Ah, Diana West. She’s been sour on the Iraq war for a long time now. Reading her columns has a kind of morbid fascination - what is the current doom and gloom on our war efforts?
That being said, I doubt Feith is entirely correct. I think that al Qaeda and the Baathists can be blamed for a great deal of the problems in post-Saddam Iraq. Al Qaeda had a strategy of inciting sectarian warfare in Iraq, and it may be that without their meddling sectarian violence never would have erupted the way it did. I’m not convinced that giving the Iraqis power immediately would have had such a chilling effect on al Qaeda terrorists - or disgruntled Baathists.
But we will never know what would have happened if the CPA was never created; we can only guess.
I think that’s a good take on the article. West is right about some things, but her consistent insistence in denigrating Islamic culture as being “barbaric” and 6th century merely displays her ignorance of history, including the history of western culture—which itself was saved by the fact that Islamic scholars preserved so much of the classical culture that invigorated the Renaissance. But I digress.
You are correct to point to the Baathists as the main wellspring of problems in the early stages. Too many people miss the fact that the Baathists are, at root, anti-clerical and for the most part, National Socialists. They are little different from Nazis in terms of their views toward economics and society. They were the main players in the initial insurgency and opened the door (literally) to al-Qaeda when their “stay behind” operations were falling apart. I think there’s little doubt that the CPA was a mistake, if for no other reason than that it delayed a decisive elimination of the insurgency before it turned into a proxy war between the US and its regional enemies. I don’t think the Iranian play would have amounted to much either were it not for the fact that the CPA was so inept at dealing with the Baathist stay-behind operation. The US could have dealt Sadr a fatal blow in 2004 but chose not to in the mistaken belief that Sadr’s army might be of aid in the fight against the insurgency.

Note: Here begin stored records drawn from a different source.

Simulation summary

With PBE+U, we obtain for MnRbOF3 (Pbam) a lattice constant a of 7.787 Å, a lattice constant b of 12.23 Å and a lattice constant c of 4.080 Å.
Calculations on Ti2HfCN2 (Immm) (at 4 GPa) with DFT-PBE yield a lattice constant a of 3.081 Å, a lattice constant b of 4.410 Å, a lattice constant c of 9.218 Å, a density of 8.333 g/cm³, a mean distance to the nearest neighbour of 2.168 Å and a shortest distance from Ti to its first shell of neighbours of 2.154 Å.
Calculations on MoWTa (Fmm2) (+0.8% biaxial strain in the (001) plane) with DFT (LDA) yield a lattice constant a of 3.188 Å, a lattice constant b of 4.546 Å, a lattice constant c of 13.26 Å, a density of 15.93 g/cm³, a mean distance to the nearest neighbour of 2.697 Å and a shortest distance from W to its first shell of neighbours of 2.673 Å.
In experiments on unstrained Al2O3 (α (corundum), R-3c), the density is 3.96 g/cm³ (ceramic, 99.9% pure). Calculations on Al2O3 (R3m) (-2.4% uniaxial strain along [0001]) with DFT-PBEsol yield a lattice constant a of 3.026 Å, a lattice constant c of 16.87 Å, a density of 3.796 g/cm³, a mean distance to the nearest neighbour of 1.850 Å, a shortest distance from Al to its first shell of neighbours of 1.747 Å and a longest distance from Al to its first shell of neighbours of 1.985 Å.
With DFT-PBEsol, we obtain for Tl2TaNbS5O (Pmmm) (at 1 GPa) a lattice constant a of 4.416 Å, a lattice constant b of 4.822 Å, a lattice constant c of 9.662 Å, a density of 6.933 g/cm³, a mean distance to the nearest neighbour of 2.472 Å and a shortest distance from O to its first shell of neighbours of 2.208 Å.
Calculations on WHfO5 (Pmn21) (at 2.5 GPa) with DFT-PBE yield a lattice constant a of 3.843 Å, a lattice constant b of 3.924 Å, a lattice constant c of 13.28 Å, a density of 7.334 g/cm³, a mean distance to the nearest neighbour of 1.898 Å and a shortest distance from Hf to its first shell of neighbours of 1.975 Å.
With DFT-PBEsol, we obtain for ZnPbO2 (P4/nmm) (+1% biaxial strain in the (001) plane) a lattice constant a of 4.020 Å, a lattice constant c of 8.828 Å, a density of 7.090 g/cm³, a mean distance to the nearest neighbour of 2.176 Å, a shortest distance from Pb to its first shell of neighbours of 2.327 Å and a longest distance from Pb to its first shell of neighbours of 2.327 Å.
Calculations on SnMgO2 (Amm2) with PBE+D3(BJ) yield a lattice constant a of 3.123 Å, a lattice constant b of 3.205 Å, a lattice constant c of 10.86 Å, a density of 5.349 g/cm³ and a mean distance to the nearest neighbour of 2.108 Å.
With DFT-PBEsol, we obtain for a sheet of NaSbSeTe a lattice constant a of 4.227 Å, a lattice constant b of 4.263 Å, a mean distance to the nearest neighbour of 2.748 Å, a height between the outermost atoms of 9.545 Å, a shortest distance from Na to its first shell of neighbours of 3.001 Å and a longest distance from Na to its first shell of neighbours of 3.280 Å.
With DFT-PBEsol, we obtain for lanthanum yttriate (P3m1) a lattice constant a of 3.779 Å, a lattice constant c of 5.912 Å, a density of 6.263 g/cm³ and a mean distance to the nearest neighbour of 2.308 Å.
With DFT-PBEsol, we obtain for Ti3N2O3 (Cmc21) a lattice constant a of 3.736 Å, a lattice constant b of 9.811 Å, a lattice constant c of 9.915 Å, a density of 4.013 g/cm³ and a mean distance to the nearest neighbour of 1.920 Å.
Calculations on ZnRu2Sr6O12 (C2/m) (at 6 GPa) with DFT-PBE yield a lattice constant a of 16.37 Å, a lattice constant b of 5.457 Å, a lattice constant c of 6.877 Å, a density of 5.803 g/cm³, a mean distance to the nearest neighbour of 2.090 Å and a shortest distance from Ru to its first shell of neighbours of 1.882 Å.
With DFT-PBE, we obtain for AuCoZr4 (I422) a lattice constant a of 6.667 Å, a lattice constant c of 5.342 Å, a density of 8.683 g/cm³ and a mean distance to the nearest neighbour of 2.783 Å.
With DFT-PBEsol, we obtain for HfTiMo2 (P2/m) (at 3 GPa) a lattice constant a of 2.859 Å, a lattice constant b of 4.323 Å, a lattice constant c of 5.334 Å, a density of 10.64 g/cm³, a mean distance to the nearest neighbour of 2.676 Å and a shortest distance from Hf to its first shell of neighbours of 2.716 Å.
With DFT-PBE, we obtain for Ni13V2Nb3 (Cmmm) a lattice constant a of 3.622 Å, a lattice constant b of 33.64 Å and a lattice constant c of 3.590 Å.
As measured, CsI (CsCl type, Pm-3m) at ambient pressure has a = 4.571 Å. As measured, CsI (cubic, Pm-3m) at ambient pressure has a density of 4.51 g/cm³ (298 K). With DFT (r2SCAN), we obtain for B2 caesium iodide (at 4.5 GPa) a lattice constant a of 4.298 Å, a density of 5.435 g/cm³, a mean distance to the nearest neighbour of 3.722 Å, a shortest distance from Cs to its first shell of neighbours of 3.722 Å, a longest distance from Cs to its first shell of neighbours of 3.722 Å and a change in volume of -19.17 %.
With DFT-PBEsol, we obtain for Sr2HfSiO6 (P4/mmm) (at 5 GPa) a lattice constant a of 3.940 Å, a lattice constant c of 7.489 Å, a density of 6.826 g/cm³, a mean distance to the nearest neighbour of 2.014 Å and a mean distance from the Si site to its 6 nearest neighbours of 1.875 Å.
Calculations on ordered Hf0.5Ti0.5B (Pmc21) (+2% uniaxial strain along [100]) with DFT-PBEsol yield a lattice constant a of 3.182 Å, a lattice constant b of 4.718 Å, a lattice constant c of 6.256 Å, a density of 8.768 g/cm³, a mean distance to the nearest neighbour of 2.135 Å and a shortest distance from B to its first shell of neighbours of 1.867 Å.
As measured, Ti2MgO4 (spinel, Fd-3m) at ambient pressure has a = 8.474 Å (powder) and a density of 4.05 g/cm³ (pycnometry). With DFT (r2SCAN), we obtain for Ti2MgO4 (Fd-3m) (at 2.5 GPa) a lattice constant a of 8.426 Å, a density of 4.087 g/cm³, a mean distance to the nearest neighbour of 1.968 Å, a shortest distance from Ti to its first shell of neighbours of 2.043 Å, a longest distance from Ti to its first shell of neighbours of 2.043 Å and a change in volume of -1.284 %.
Calculations on ordered WS1.75Se0.25 (Pm) (-0.5% uniaxial strain along [010]) with PBE+D3(BJ) yield a lattice constant a of 5.490 Å, a lattice constant b of 3.152 Å, a lattice constant c of 12.24 Å, a density of 8.146 g/cm³, a mean distance to the nearest neighbour of 2.416 Å and a shortest distance from Se to its first shell of neighbours of 2.524 Å.
With DFT-PBEsol, we obtain for W3ZrHf4C8 (Cm) (-2.4% biaxial strain in the (001) plane) a lattice constant a of 20.33 Å, a lattice constant b of 3.109 Å, a lattice constant c of 5.632 Å, a density of 13.60 g/cm³, a mean distance to the nearest neighbour of 2.186 Å and a shortest distance from W to its first shell of neighbours of 2.113 Å.
Calculations on WMoS2Se2 (Pm) (+1.5% uniaxial strain along [100]) with PBE+D3(BJ) yield a lattice constant a of 5.660 Å, a lattice constant b of 3.210 Å, a lattice constant c of 6.437 Å, a density of 7.446 g/cm³, a mean distance to the nearest neighbour of 2.448 Å and a shortest distance from W to its first shell of neighbours of 2.409 Å.
With DFT-PBE, we obtain for ordered Ta1.5Nb0.5S5 (P4mm) a lattice constant a of 6.507 Å, a lattice constant c of 11.38 Å, a density of 3.296 g/cm³, a mean distance to the nearest neighbour of 2.330 Å, a shortest distance from S to its first shell of neighbours of 2.276 Å and a longest distance from S to its first shell of neighbours of 2.373 Å.
Calculations on In3GaAs4 (Amm2) (at 6 GPa) with DFT-PBE yield a lattice constant a of 4.162 Å, a lattice constant b of 8.344 Å, a lattice constant c of 11.80 Å, a density of 5.787 g/cm³ and a mean distance to the nearest neighbour of 2.510 Å.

Democracy has taken root in Islamic nations at several junctures—it has been because of the misinformed, like West, that those efforts resulted in failure. By not nurturing nascent democracies in Iran, Lebanon, etc., in the 1950s, the US and Europe missed tremendous opporunities to transform international relations.
The current problems in Islamic nations, particularly Iraq and Syria, have far more to do with the invidious influence of French expatriates living in Damascus in the 1940s and 50s, who inspired so-called Arab nationalism, tinged, of course, with socialism. Islamic radicalism is largely a reaction against those influences.
That said, Iraq absolutely can be transformed into a democratic state. The fact that its democracy may not look like Main street is no more cause for distress than the fact that democracy in India (the largest democratic nation on earth) is somewhat different too.